Since then, the United Nations has refused to admit responsibility for cholera, which scientific evidence and its own independent panel of experts suggest was brought to Haiti by Nepalese troops stationed at a military base in the Central Plateau region.

Nor has the U.N. offered an apology, which victims and their families are seeking, along with compensation, in three different lawsuits filed in U.S. courts.

“Regardless of what the legal implication may be, as the secretary-general of the United Nations and as a person, I feel very sad,” Ban said. “I believe that the international community, including the United Nations, has a moral responsibility to help the Haitian people stem the further spread of this cholera epidemic.”

Haitian Prime Minister Laurent Lamothe called on the U.N. last fall to take “moral responsibility” for cholera, and after the U.N.’s independent human rights expert on Haiti earlier this year demanded “full compensation” for cholera victims. In the Feb. 7 report, Gustavo Gallon criticized the silence while publicly disagreeing with the U.N., which has rejected compensation and invoked immunity in the legal cases.

“The diplomatic difficulties surrounding this issue must be overcome to ensure the Haitian people that the epidemic can be stopped in the shortest possible time frame and pay full compensation for the damages suffered,” Gallon said.

By the U.N.’s admission, foreign donors have been slow to contribute to a $2.2 billion, ten-year cholera elimination campaign that Ban began in December 2012 with the presidents of Haiti and the neighboring Dominican Republic. The organization has struggled to even raise an initial $400 million it says is needed in the first two years to contain the epidemic and build clean water and sanitation infrastructure.

Getting donors will be a key focus during his visit, Ban said, noting that Haitians “have suffered a lot” under the world’s worst cholera epidemic. The way to prevent a repeat of cholera, he said, is to help Haiti address the root causes, poor sanitation.

“The international community has been struggling to overcome this global financial difficulty, and we have so many crises happening at the same time around the world,” said Ban. “That is one reason why we have not been able to effectively mobilize.”

And while the humanitarian crises have also put pressure on Ban to reduce the size of the military mission in Haiti, observers say they believe donors are holding back for other reasons.

Some blame Haiti fatigue, which has some donors reassessing and reducing financial aid to the country. Others say the U.N.’s refusal to accept that leaking sewage pipes at its base were to blame for cholera spreading, is also a factor.

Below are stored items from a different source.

Relaxed structures from a DFT study of Mo4P3 (Pnma)

They can include metastable forms and reference structures, such as a clean host or a free molecule. Learned potentials proposed many of the starting structures, and made any amorphous part.

A crystal (Mo4P3), relaxed in rev-vdW-DF2:
{"group": "Pnma", "cell": {"a": 12.465, "b": 3.155, "c": 20.495}, "sites": [["Mo", "4c", 0.0095, 0.25, 0.3275], ["Mo", "4c", 0.0951, 0.25, 0.9664], ["Mo", "4c", 0.0992, 0.75, 0.5272], ["Mo", "4c", 0.1155, 0.75, 0.8529], ["Mo", "4c", 0.1211, 0.25, 0.189], ["Mo", "4c", 0.1942, 0.25, 0.7268], ["Mo", "4c", 0.2025, 0.75, 0.3866], ["Mo", "4c", 0.2029, 0.75, 0.0844], ["P", "4c", 0.0162, 0.25, 0.7747], ["P", "4c", 0.0183, 0.75, 0.4189], ["P", "4c", 0.0417, 0.25, 0.0806], ["P", "4c", 0.1784, 0.75, 0.6368], ["P", "4c", 0.1998, 0.25, 0.2951], ["P", "4c", 0.2452, 0.25, 0.4727]]}
Relaxed crystal structures

Pt5B2 (C2/c), relaxed in r2SCAN:
{"group": "C2/c", "cell": {"a": 13.727, "b": 4.78, "c": 5.879, "beta": 103.12}, "sites": [["Pt", "4e", 0, 0.0765, 0.25], ["Pt", "8f", 0.0917, 0.3979, 0.945], ["Pt", "8f", 0.1972, 0.1167, 0.6492], ["B", "8f", 0.1472, 0.2596, 0.2907]]}

Pt5B2 (C2/c), relaxed in r2SCAN:
{"group": "C2/c", "cell": {"a": 12.976, "b": 5.129, "c": 5.483, "beta": 95.92}, "sites": [["Pt", "8f", 0.0958, 0.0817, 0.4209], ["Pt", "8f", 0.2125, 0.5442, 0.3205], ["Pt", "4e", 0, 0.5593, 0.25], ["B", "8f", 0.1128, 0.2975, 0.0744]]}

V5B6 (Cmmm), relaxed in r2SCAN:
{"group": "Cmmm", "cell": {"a": 2.965, "b": 21.134, "c": 3.03}, "sites": [["V", "2a", 0, 0, 0], ["V", "4i", 0, 0.3834, 0], ["V", "4j", 0, 0.1943, 0.5], ["B", "4i", 0, 0.274, 0], ["B", "4j", 0, 0.085, 0.5], ["B", "4j", 0, 0.4592, 0.5]]}

CaB6 (Pm-3m), relaxed in r2SCAN:
{"group": "Pm-3m", "cell": {"a": 4.137}, "sites": [["Ca", "1a", 0, 0, 0], ["B", "6f", 0.2019, 0.5, 0.5]]}

Ta3B2 (P4/mbm), relaxed in r2SCAN:
{"group": "P4/mbm", "cell": {"a": 6.183, "c": 3.286}, "sites": [["Ta", "2a", 0, 0, 0], ["Ta", "4h", 0.177, 0.677, 0.5], ["B", "4g", 0.3915, 0.8915, 0]]}

Relaxed structures: NaYS2

In NaYS2, every Na atom was replaced by Li, K, Rb or Ag. Each began in the structure of NaYS2, and the atoms and the lattice relaxed within its symmetry.

AgYS2 (R-3m), unstable to distortion according to a learned potential, relaxed in PBEsol (VASP):
{"group": "R-3m", "cell": {"a": 3.977, "c": 17.8}, "sites": [["Ag", "3a", 0, 0, 0], ["S", "6c", 0, 0, 0.249], ["Y", "3b", 0, 0, 0.5]]}

AgYS2 (R-3m), unstable to distortion according to a learned potential, relaxed in LDA (GPAW):
{"group": "R-3m", "cell": {"a": 3.946, "c": 17.492}, "sites": [["Ag", "3a", 0, 0, 0], ["S", "6c", 0, 0, 0.2497], ["Y", "3b", 0, 0, 0.5]]}

AgYS2 (R-3m), held on the lattice of NaYS2, relaxed in PBEsol (VASP):
{"group": "R-3m", "cell": {"a": 3.935, "c": 19.762}, "sites": [["Ag", "3a", 0, 0, 0], ["S", "6c", 0, 0, 0.2455], ["Y", "3b", 0, 0, 0.5]]}

AgYS2 (R-3m), held on the lattice of NaYS2, relaxed in LDA (GPAW):
{"group": "R-3m", "cell": {"a": 3.894, "c": 19.38}, "sites": [["Ag", "3a", 0, 0, 0], ["S", "6c", 0, 0, 0.2467], ["Y", "3b", 0, 0, 0.5]]}
Relaxed structures: K4ZnSb2

In K4ZnSb2, a fraction x of the Sb atoms was replaced by Bi. Every composition used one cell of 7 atoms with 2 of these sites, and the atoms and the lattice relaxed.

K4ZnSb2 (R-3m), relaxed in LDA (GPAW):
{"group": "R-3m", "cell": {"a": 5.788, "c": 28.012}, "sites": [["K", "6c", 0, 0, 0.2084], ["K", "6c", 0, 0, 0.3805], ["Sb", "6c", 0, 0, 0.0868], ["Zn", "3a", 0, 0, 0]]}

K4ZnSb2 (R-3m), relaxed in SCAN+rVV10 (VASP):
{"group": "R-3m", "cell": {"a": 5.948, "c": 28.587}, "sites": [["K", "6c", 0, 0, 0.2086], ["K", "6c", 0, 0, 0.3795], ["Sb", "6c", 0, 0, 0.086], ["Zn", "3a", 0, 0, 0]]}

K4ZnBiSb (R3m), relaxed in PBEsol (our DFT code):
{"group": "R3m", "cell": {"a": 5.983, "c": 28.856}, "sites": [["Bi", "3a", 0, 0, 0.9129], ["K", "3a", 0, 0, 0.2079], ["K", "3a", 0, 0, 0.3817], ["K", "3a", 0, 0, 0.6198], ["K", "3a", 0, 0, 0.7898], ["Sb", "3a", 0, 0, 0.0867], ["Zn", "3a", 0, 0, 0.0011]]}

K4ZnBiSb (R3m), relaxed in LDA (GPAW):
{"group": "R3m", "cell": {"a": 5.832, "c": 28.282}, "sites": [["Bi", "3a", 0, 0, 0.0875], ["K", "3a", 0, 0, 0.2098], ["K", "3a", 0, 0, 0.3791], ["K", "3a", 0, 0, 0.6192], ["K", "3a", 0, 0, 0.7924], ["Sb", "3a", 0, 0, 0.9129], ["Zn", "3a", 0, 0, 0.999]]}

K4ZnBiSb (R3m), relaxed in SCAN+rVV10 (VASP):
{"group": "R3m", "cell": {"a": 5.983, "c": 28.846}, "sites": [["Bi", "3a", 0, 0, 0.9128], ["K", "3a", 0, 0, 0.2077], ["K", "3a", 0, 0, 0.3804], ["K", "3a", 0, 0, 0.6221], ["K", "3a", 0, 0, 0.7907], ["Sb", "3a", 0, 0, 0.0858], ["Zn", "3a", 0, 0, 0.0003]]}

K4ZnBiSb (R3m), relaxed in r2SCAN+D3(BJ) (our DFT code):
{"group": "R3m", "cell": {"a": 5.977, "c": 28.852}, "sites": [["Bi", "3a", 0, 0, 0.913], ["K", "3a", 0, 0, 0.2077], ["K", "3a", 0, 0, 0.3804], ["K", "3a", 0, 0, 0.6213], ["K", "3a", 0, 0, 0.7902], ["Sb", "3a", 0, 0, 0.0864], ["Zn", "3a", 0, 0, 0.0009]]}

K4ZnBi2 (R-3m), relaxed in PBEsol (our DFT code):
{"group": "R-3m", "cell": {"a": 6.03, "c": 29.121}, "sites": [["Bi", "6c", 0, 0, 0.0874], ["K", "6c", 0, 0, 0.2094], ["K", "6c", 0, 0, 0.3803], ["Zn", "3a", 0, 0, 0]]}

K4ZnBi2 (R-3m), relaxed in SCAN+rVV10 (VASP):
{"group": "R-3m", "cell": {"a": 6.019, "c": 29.042}, "sites": [["Bi", "6c", 0, 0, 0.0871], ["K", "6c", 0, 0, 0.2087], ["K", "6c", 0, 0, 0.3789], ["Zn", "3a", 0, 0, 0]]}
Relaxed surfaces of K3Zn3PAs2 (Cmcm)

Miller indices refer to the conventional cell with roughly a = 12.4 Å, b = 7.2 Å, c = 10.2 Å. A slab's termination, or an adsorbate's site, needn't be the most stable one. Unless it was free, the lattice is the bulk crystal's, which may come from another functional.

A (001) slab (16 As, 24 K, 8 P and 24 Zn atoms), relaxed in r2SCAN with the first 42 atoms held:
72
Lattice="7.2038 0 0 -0.004 12.4797 0 0 0 36.0015" pbc="T T F"
K 0 0 12.89
K 3.603 2.081 12.89
K 7.2 4.159 12.89
K 3.6 6.24 12.89
K -0.001 8.321 12.89
K 3.596 10.399 12.89
As 2.401 -0.001 15.446
Zn 4.836 0.056 15.446
Zn 1.135 2.079 15.446
P 6.003 2.079 15.446
Zn 4.835 4.102 15.446
As 2.401 4.159 15.446
As 6.001 6.239 15.446
Zn 1.232 6.295 15.446
P 2.399 8.319 15.446
Zn 4.735 8.319 15.446
Zn 1.231 10.342 15.446
As 6.001 10.399 15.446
K 0 0 18.001
K 3.603 2.081 18.001
K 7.2 4.159 18.001
K 3.6 6.24 18.001
K -0.001 8.321 18.001
K 3.596 10.399 18.001
As 4.802 0.001 20.556
As 1.199 2.081 20.556
Zn 5.969 2.138 20.556
Zn 2.465 4.161 20.556
P 4.801 4.161 20.556
As 1.198 6.241 20.556
Zn 5.968 6.184 20.556
As 4.799 8.321 20.556
Zn 2.365 8.378 20.556
P 1.197 10.4 20.556
Zn 6.065 10.401 20.556
Zn 2.364 12.424 20.556
K 0 0 23.111
K 3.603 2.081 23.111
K 7.2 4.159 23.111
K 3.6 6.24 23.111
K -0.001 8.321 23.111
K 3.596 10.399 23.111
K 3.65 1.825 8.125
K 7.176 4.172 8.101
K 7.185 8.576 8.127
As 1.225 2.072 10.222
Zn 2.497 4.212 10.238
As 1.197 6.269 10.191
P 4.824 4.128 10.253
Zn 5.919 6.207 10.293
Zn 2.428 8.4 10.293
Zn 2.328 12.344 10.328
Zn 6.006 2.07 10.351
As 4.816 8.339 10.398
Zn 6.045 10.456 10.4
P 1.176 10.37 10.482
As 4.771 12.478 10.478
P 6.031 2.064 25.463
Zn 1.166 2.165 25.642
Zn 4.86 4.042 25.631
As 2.422 4.184 25.579
As 5.993 6.214 25.602
Zn 4.788 0.114 25.651
Zn 1.179 6.29 25.728
Zn 4.783 8.29 25.696
As 2.373 0.006 25.778
P 2.414 8.299 25.799
Zn 1.196 10.294 25.759
As 5.985 10.421 25.771
K 7.137 0.308 27.87
K 3.643 6.023 27.885
K 3.596 10.374 27.907

A (001) slab (8 As, 12 K, 4 P and 12 Zn atoms), relaxed in r2SCAN with the first 18 atoms held:
36
Lattice="7.2038 0 0 -3.5999 6.2398 0 0 0 33.4463" pbc="T T F"
K 0 0 12.89
K 3.601 2.081 12.89
K 0.003 4.159 12.89
As 2.401 0.001 15.446
As -1.199 2.081 15.446
Zn 1.235 2.138 15.446
P 2.403 4.161 15.446
Zn 4.739 4.161 15.446
Zn 1.236 6.184 15.446
K 0 0 18.001
K 3.601 2.081 18.001
K 0.003 4.159 18.001
Zn 2.368 0.056 20.556
Zn -1.135 2.079 20.556
P 1.201 2.079 20.556
Zn 2.369 4.102 20.556
As 4.803 4.159 20.556
As 1.202 6.239 20.556
K 0.002 0.003 7.733
K 3.599 2.079 7.733
K 0.003 4.156 7.733
As 4.803 0 10.245
P 1.201 2.08 10.244
As -2.4 4.16 10.245
Zn 2.368 0.057 10.285
Zn -1.134 2.08 10.285
Zn 2.369 4.102 10.283
K 3.598 2.085 23.206
K 0.008 4.158 23.206
K 3.6 6.233 23.205
P 2.402 4.158 25.552
As 6.003 2.079 25.655
As -1.199 6.239 25.655
Zn 1.243 2.152 25.9
Zn 4.72 4.159 25.899
Zn 1.244 6.166 25.899
Relaxed structures: NbWMo3

Films of NbWMo3 with (110) faces were cut to different thicknesses. Each has the bulk's composition, and bare surfaces. The in-plane lattice was held at the bulk's, and all atoms relaxed.

NbWMo3 (I4mm), relaxed in PBEsol:
{"group": "I4mm", "cell": {"a": 3.158, "c": 15.845}, "sites": [["Mo", "2a", 0, 0, 0.2002], ["Mo", "2a", 0, 0, 0.3969], ["Mo", "2a", 0, 0, 0.8004], ["Nb", "2a", 0, 0, 0.9993], ["W", "2a", 0, 0, 0.6032]]}

The (110) surface of NbWMo3 (I4mm), 4.5 Å film, relaxed in r2SCAN:
10
Lattice="8.2973 0.0016 0 -1.2181 4.3262 0 0 0 15.2323" pbc="T T F"
Nb -0.609 2.163 6.49
Mo 1.593 0.449 6.614
Mo 4.639 1.306 6.595
Mo 2.445 3.023 6.628
W 5.481 3.878 6.624
Mo 3.054 0.86 8.604
W 6.09 1.715 8.608
Mo 0.984 2.612 8.618
Mo 4.03 3.469 8.638
Nb 0 0 8.743

The (110) surface of NbWMo3 (I4mm), 4.5 Å film, relaxed in PBEsol:
10
Lattice="8.2312 -0.0025 0 -1.2105 4.2992 0 0 0 15.2323" pbc="T T F"
Nb -0.602 2.15 6.505
Mo 1.573 0.443 6.618
Mo 4.6 1.295 6.6
Mo 2.425 3.003 6.634
W 5.44 3.852 6.622
Mo 3.031 0.853 8.598
W 6.045 1.702 8.61
Mo 0.968 2.592 8.614
Mo 3.995 3.445 8.632
Nb 0.003 0.001 8.728

The (110) surface of NbWMo3 (I4mm), 6.7 Å film, relaxed in r2SCAN:
15
Lattice="8.2973 0.0016 0 -1.2181 4.3262 0 0 0 17.4646" pbc="T T F"
Nb 7.685 2.164 6.43
Mo 1.605 0.452 6.57
Mo 4.641 1.307 6.585
Mo 2.444 3.023 6.598
W 5.469 3.874 6.586
Nb 0.015 0.004 8.732
Mo 3.067 0.864 8.732
W 6.123 1.724 8.732
Mo 0.952 2.603 8.732
Mo 4.008 3.463 8.732
Mo 1.605 0.452 10.895
Mo 4.641 1.307 10.88
Mo 2.444 3.023 10.867
W 5.469 3.874 10.879
Nb 7.685 2.164 11.035

The (110) surface of NbWMo3 (I4mm), 6.7 Å film, relaxed in PBEsol:
15
Lattice="8.2312 -0.0025 0 -1.2105 4.2992 0 0 0 17.4646" pbc="T T F"
Nb -0.605 2.15 6.446
Mo 1.588 0.447 6.587
Mo 4.599 1.295 6.599
Mo 2.424 3.003 6.613
W 5.427 3.848 6.594
Nb 0.014 0.004 8.732
Mo 3.041 0.856 8.732
W 6.081 1.712 8.732
Mo 0.936 2.583 8.732
Mo 3.974 3.439 8.732
Mo 1.588 0.447 10.878
Mo 4.599 1.295 10.866
Mo 2.424 3.003 10.852
W 5.427 3.848 10.871
Nb -0.605 2.15 11.019

The (110) surface of NbWMo3 (I4mm), 8.9 Å film, relaxed in r2SCAN:
20
Lattice="8.2973 0.0016 0 -1.2181 4.3262 0 0 0 19.6969" pbc="T T F"
Nb 7.68 2.162 6.442
Mo 1.602 0.451 6.566
Mo 4.632 1.304 6.59
Mo 2.453 3.025 6.603
W 5.467 3.874 6.586
Nb 0.015 0.004 8.707
Mo 3.07 0.864 8.718
W 6.115 1.722 8.72
Mo 0.966 2.607 8.717
Mo 4.005 3.462 8.728
Mo 1.575 0.443 10.98
Mo 4.614 1.299 10.969
Nb -0.594 2.167 10.99
Mo 2.461 3.027 10.979
W 5.506 3.885 10.977
Mo 3.062 0.862 13.094
W 6.076 1.711 13.111
Mo 0.993 2.614 13.131
Mo 4.023 3.467 13.107
Nb 7.071 4.325 13.255

The (110) surface of NbWMo3 (I4mm), 8.9 Å film, relaxed in PBEsol:
20
Lattice="8.2312 -0.0025 0 -1.2105 4.2992 0 0 0 19.6969" pbc="T T F"
Nb 7.621 2.146 6.466
Mo 1.587 0.447 6.59
Mo 4.591 1.293 6.608
Mo 2.434 3.005 6.624
W 5.423 3.847 6.601
Nb 0.015 0.004 8.715
Mo 3.045 0.857 8.729
W 6.072 1.71 8.728
Mo 0.95 2.587 8.726
Mo 3.969 3.438 8.737
Mo 1.555 0.438 10.971
Mo 4.575 1.288 10.959
Nb -0.59 2.154 10.982
Mo 2.44 3.007 10.968
W 5.467 3.859 10.969
Mo 3.04 0.856 13.073
W 6.028 1.697 13.096
Mo 0.982 2.597 13.107
Mo 3.986 3.442 13.089
Nb 7.016 4.295 13.231
Relaxed point defects in Fe3Ge (P63/mmc)

Each is one defect in a periodic cell, named by the atoms that it adds and removes. Nearby atoms may have rearranged, and its site needn't be the most stable one. Unless it was free, the lattice is the bulk crystal's, which may come from another functional.

One interstitial H atom (Fe36Ge12H, net moment 91.7 μB), relaxed in r2SCAN with the lattice free:
49
Lattice="0 0 8.4667 7.7706 4.4864 0 -7.7706 4.4864 0" pbc="T T T"
Fe -1.267 0.773 1.023
Fe 1.29 0.773 1.023
Ge -5.159 3.021 1.046
Ge 0.012 3.037 1.046
Ge 5.183 3.021 1.046
Fe -2.574 3.079 1.042
Fe 2.598 3.079 1.042
Fe -3.83 5.239 1.042
Fe -1.331 5.247 1.042
Fe 1.355 5.247 1.042
Fe 3.854 5.239 1.042
Fe 0.012 7.532 1.023
H 0.012 0.035 2.103
Ge -2.588 1.536 3.16
Fe 0.012 1.512 3.183
Ge 2.611 1.536 3.16
Fe -6.481 3.784 3.183
Fe -3.83 3.804 3.164
Fe -1.331 3.797 3.164
Fe 1.355 3.797 3.164
Fe 3.854 3.804 3.164
Fe 6.504 3.784 3.183
Fe -2.574 5.965 3.164
Ge 0.012 6.006 3.16
Fe 2.598 5.965 3.164
Fe -1.237 0.756 5.276
Fe 1.26 0.756 5.276
Ge -5.168 3.026 5.281
Ge 0.012 3.027 5.281
Ge 5.191 3.026 5.281
Fe -2.58 3.08 5.28
Fe 2.603 3.08 5.28
Fe -3.826 5.244 5.28
Fe -1.329 5.241 5.28
Fe 1.353 5.241 5.28
Fe 3.85 5.244 5.28
Fe 0.012 7.566 5.276
Ge -2.58 1.531 7.391
Fe 0.012 1.477 7.396
Ge 2.603 1.531 7.391
Fe -6.51 3.801 7.396
Fe -3.826 3.8 7.392
Fe -1.329 3.802 7.392
Fe 1.353 3.802 7.392
Fe 3.85 3.8 7.392
Fe 6.534 3.801 7.396
Fe -2.58 5.963 7.392
Ge 0.012 6.016 7.391
Fe 2.603 5.963 7.392

Relaxed structures: Cu2In2SeS3

In Cu2In2SeS3, every Cu atom was replaced by Li, Ag or Au. Each began in the structure of Cu2In2SeS3, and the atoms and the lattice relaxed within its symmetry.

Cu2In2SeS3 (C2), relaxed in r2SCAN+D3(BJ)-ATM:
{"group": "C2", "cell": {"a": 12.518, "b": 5.571, "c": 5.564, "beta": 116.3}, "sites": [["Cu", "4c", 0.1325, 0.8855, 0.8985], ["In", "4c", 0.1263, 0.3661, 0.3718], ["S", "2a", 0, 0.0937, 0], ["S", "4c", 0.25, 0.6221, 0.2239], ["Se", "2b", 0, 0.659, 0.5]]}

Li2In2SeS3 (C2), relaxed in PBEsol:
{"group": "C2", "cell": {"a": 12.645, "b": 5.696, "c": 5.777, "beta": 116.86}, "sites": [["In", "4c", 0.1254, 0.6319, 0.879], ["Li", "4c", 0.1324, 0.1164, 0.3686], ["S", "2a", 0, 0.8866, 0], ["S", "4c", 0.2496, 0.8799, 0.7475], ["Se", "2b", 0, 0.357, 0.5]]}

Li2In2SeS3 (C2), relaxed in r2SCAN+D3(BJ)-ATM:
{"group": "C2", "cell": {"a": 12.668, "b": 5.705, "c": 5.769, "beta": 116.82}, "sites": [["In", "4c", 0.1257, 0.632, 0.8797], ["Li", "4c", 0.1317, 0.1167, 0.3691], ["S", "2a", 0, 0.8859, 0], ["S", "4c", 0.2497, 0.8791, 0.7473], ["Se", "2b", 0, 0.3587, 0.5]]}

Ag2In2SeS3 (C2), relaxed in r2SCAN+D3(BJ)-ATM:
{"group": "C2", "cell": {"a": 12.845, "b": 5.888, "c": 5.974, "beta": 117.32}, "sites": [["Ag", "4c", 0.1344, 0.1166, 0.3656], ["In", "4c", 0.1252, 0.6307, 0.8774], ["S", "2a", 0, 0.8668, 0], ["S", "4c", 0.2483, 0.8829, 0.7638], ["Se", "2b", 0, 0.3728, 0.5]]}

Au2In2SeS3 (C2), relaxed in PBEsol:
{"group": "C2", "cell": {"a": 12.216, "b": 5.93, "c": 5.917, "beta": 117.36}, "sites": [["Au", "4c", 0.1283, 0.8839, 0.7202], ["In", "4c", 0.1359, 0.3593, 0.3491], ["S", "2b", 0, 0.5813, 0.5], ["S", "4c", 0.2338, 0.6755, 0.2264], ["Se", "2a", 0, 0.0813, 0]]}

Au2In2SeS3 (C2), relaxed in r2SCAN+D3(BJ)-ATM:
{"group": "C2", "cell": {"a": 12.517, "b": 5.94, "c": 6.065, "beta": 118.58}, "sites": [["Au", "4c", 0.1312, 0.1299, 0.2024], ["In", "4c", 0.1323, 0.6133, 0.8494], ["S", "2a", 0, 0.8275, 0], ["S", "4c", 0.2341, 0.9222, 0.7367], ["Se", "2b", 0, 0.3418, 0.5]]}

There is also Haiti’s ongoing political gridlock, which continues to threaten the staging of long-overdue local and legislative elections in October.

With every disagreement, observers say, Haiti’s politicians get further from reaching a compromise for the elections.

“My political message to Haitian leaders, government and parliamentary leaders, will be that it’s crucially important that this election be held as agreed and scheduled in October,” Ban said.